I've found the variety of questions related to loading using .Include, etc, but it seems like SQL shapes that query into a huge join which means if I'm getting Customer information, and that customer owns 1000 items and I do
context.Customers.Include(c=> c.Inventory).Where(c=>c.ID == id);
//side note, WHY can't I use .Find() after Include?
I'll get 1000 rows of the same customer information duplicated along with the item information rather than 1 customer record and 1000 items in a multi-table set.
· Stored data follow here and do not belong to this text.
DFT results

Q: What does DFT (r2SCAN) give for trigonal F6GaNaSi in P312?
A: The mh* (ab plane) is 2.1 m_0 and the m*h,∥c is 1.5 m_0.

Q: What does r2SCAN+U give for AcNiOsO6 in P312?
A: The mh* (ab plane) is 4.3 m_0 and the m*h,∥c is 13 m_0.

Q: What does r2SCAN+rVV10 give for orthorhombic CuRb2Se4Ta in Fddd?
A: The effective hole mass parallel to a is 0.92 m_0, the hole effective mass along b is 3.6 m_0 and the m*h,∥c is 36 m_0.

Q: What does DFT (r2SCAN) give for monoclinic F6GaGeTl in C2?
A: The hole effective mass along b is 6.1 m_0, the m* of holes at 6° from the c-axis is 8.5 m_0 and the effective hole mass along a direction tilted 6° from the normal to the b–c plane is 15 m_0.

Task: estimate the DFT (r2SCAN) result for tetragonal Ba2CuF6 in I4/mmm.
Answer: mh* (ab plane) 1.2 m_0

Task: estimate the r2SCAN+rVV10 result for monoclinic Cl6CsHTc in Cm.
Answer: hole effective mass along b 2.2 m_0

Task: estimate the r2SCAN+rVV10 result for TlSmGeS4 in P21/m.
Answer: hole effective mass along b 0.49 m_0, mh at 19° to [100] 2.8 m_0 and mh* (19° from c*) 3.3 m_0

Task: estimate the DFT (r2SCAN) result for monoclinic Na2PuS4Sc in P2/m.
Answer: mh at 4° to [100] 8.4 m_0, hole effective mass along b 24 m_0 and mh* (4° from c*) 40 m_0

Q: What does r2SCAN+rVV10 give for orthorhombic AsInSi in Imm2?
A: The effective hole mass parallel to a is 0.10 m_0, the m*h,∥c is 0.44 m_0 and the hole effective mass along b is 2.1 m_0.

Q: What does r2SCAN+rVV10 give for RaCaCl4 in P2/c?
A: The hole effective mass mh* normal to the (001) plane is 3.1 m_0 and the effective hole mass parallel to a is 6.8 m_0.

Q: What does r2SCAN+U give for orthorhombic O20P6V3 in C2221?
A: The hole effective mass along b is 16 m_0, the effective hole mass parallel to a is 18 m_0 and the m*h,∥c is 49 m_0.

Task: estimate the r2SCAN+U result for orthorhombic CrHO8Se3 in Pnma.
Answer: effective hole mass parallel to a 2.4 m_0 and m*h,∥c 3.3 m_0

Q: What does r2SCAN+rVV10 give for C8H18N4O4 in P21/c?
A: The effective hole mass along a direction tilted 2° from the normal to the b–c plane is 4.3 m_0, the hole effective mass along b is 25 m_0 and the m* of holes at 2° from the c-axis is 32 m_0.

Q: What does r2SCAN+rVV10 give for triclinic C12H11Cl2N3Zn in P-1?
A: The hole eff. mass (2° from [01−1]) is 2.0 m_0 and the mh at 6° to [100] is 10 m_0.

Q: What does DFT (r2SCAN) give for orthorhombic CaO6Pt3 in Cmmm?
A: The m*h,∥c is 0.30 m_0, the hole effective mass along b is 20 m_0 and the effective hole mass parallel to a is 32 m_0.

Task: estimate the r2SCAN+rVV10 result for Na2HgZnBr6 in R32.
Answer: mh* (ab plane) 1.1 m_0 and m*h,∥c 40 m_0

Task: estimate the r2SCAN+rVV10 result for monoclinic Ba2Ce3S8 in C2/m.
Answer: mh at 10° to [100] 1.7 m_0, hole effective mass along b 1.8 m_0 and mh* (10° from c*) 5.2 m_0

Task: estimate the DFT (r2SCAN) result for triclinic K4O21Te2U5 in P-1.
Answer: mh at 2° to [100] 3.4 m_0, hole effective mass at 10° from the normal to the ac plane 4.1 m_0 and hole effective mass mh* normal to the (001) plane 50 m_0

Task: estimate the r2SCAN+rVV10 result for orthorhombic S2Se2TaTl3 in Fmm2.
Answer: effective hole mass parallel to a 0.36 m_0, m*h,∥c 0.78 m_0 and hole effective mass along b 1.9 m_0

Task: estimate the r2SCAN+rVV10 result for triclinic C14H14BrF3O2 in P-1.
Answer: hole eff. mass (3° from [111]) 5.4 m_0

Task: estimate the DFT (r2SCAN) result for monoclinic Ho2Li3S6Sm in C2/m.
Answer: hole effective mass mh* normal to the (001) plane 0.45 m_0, effective hole mass parallel to a 2.2 m_0 and hole effective mass along b 2.2 m_0

Q: What does DFT (r2SCAN) give for Na5YW4O16 in I41/a?
A: The mh* (ab plane) is 14 m_0 and the m*h,∥c is 12 m_0.

Q: What does DFT (r2SCAN) give for monoclinic Ba3O6W in C2/m?
A: The effective hole mass along a direction tilted 3° from the normal to the b–c plane is 1.6 m_0, the m* of holes at 3° from the c-axis is 1.9 m_0 and the hole effective mass along b is 3.1 m_0.

Task: estimate the r2SCAN+rVV10 result for tetragonal LiNa2Se4Ta in P-42m.
Answer: mh* (ab plane) 5.1 m_0 and m*h,∥c 1.6 m_0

This seems really inefficient and leads to some really slow queries.
So if I have a set of customers:
//get all customers in TX
var texasCustomers = context.Customers.Where(c=> c.State == "TX");
And I want to loop over them in an export to XLSX:
foreach (var c in texasCustomers) {
//compile row per item SKU
foreach(var sku in c.Inventory.GroupBy(i=>i.SKU)) {
xlsx.SetCellValue(row, col, c.Name);
//output more customer info here
xlsx.SetCellValue(row, col, sku.Key);
xlsx.SetCellValue(row, col, sku.Sum(i=>i.Quantity));
}
}
This generates a query to the 'Inventory' table PER customer. Which is a fast query, but when you do the SAME query 1000 times, it gets annoyingly slow.
So I've done things like this:
//get customer key
var customerids = texasCustomers.Select(c=> c.ID).ToArray();
var inventories = context.Inventories.Where(i=> customerids.Contains(i.CustomerID)).ToList();
...and now my export loop looks more like this... the inner loop operating on the nav property from the first example becomes an in-memory linq filter against the prebuilt list of inventory objects:
foreach (var c in texasCustomers) {
//compile row per item SKU
foreach(var sku in inventories.Where(i=> i.CustomerID == c.ID)) {
xlsx.SetCellValue(row, col, c.Name);
//output more customer info and then the sku info
xlsx.SetCellValue(row, col, sku.Key);
xlsx.SetCellValue(row, col, sku.Sum(i=>i.Quantity));
}
}
This successfully gets around the 'query per loop' issue, but has obvious downsides... and just feels wrong.
So, what am I missing? Where's the secret EF features that let me do something like:
texasCustomers.LoadAll(c=> c.Inventories);
to "populate" all of the collection member's navigational properties in one go? Or am I approaching the problem from the wrong angle?
Is there a way to struture the query to get EF to generate SQL that doesn't turn into a single giant denormalized table?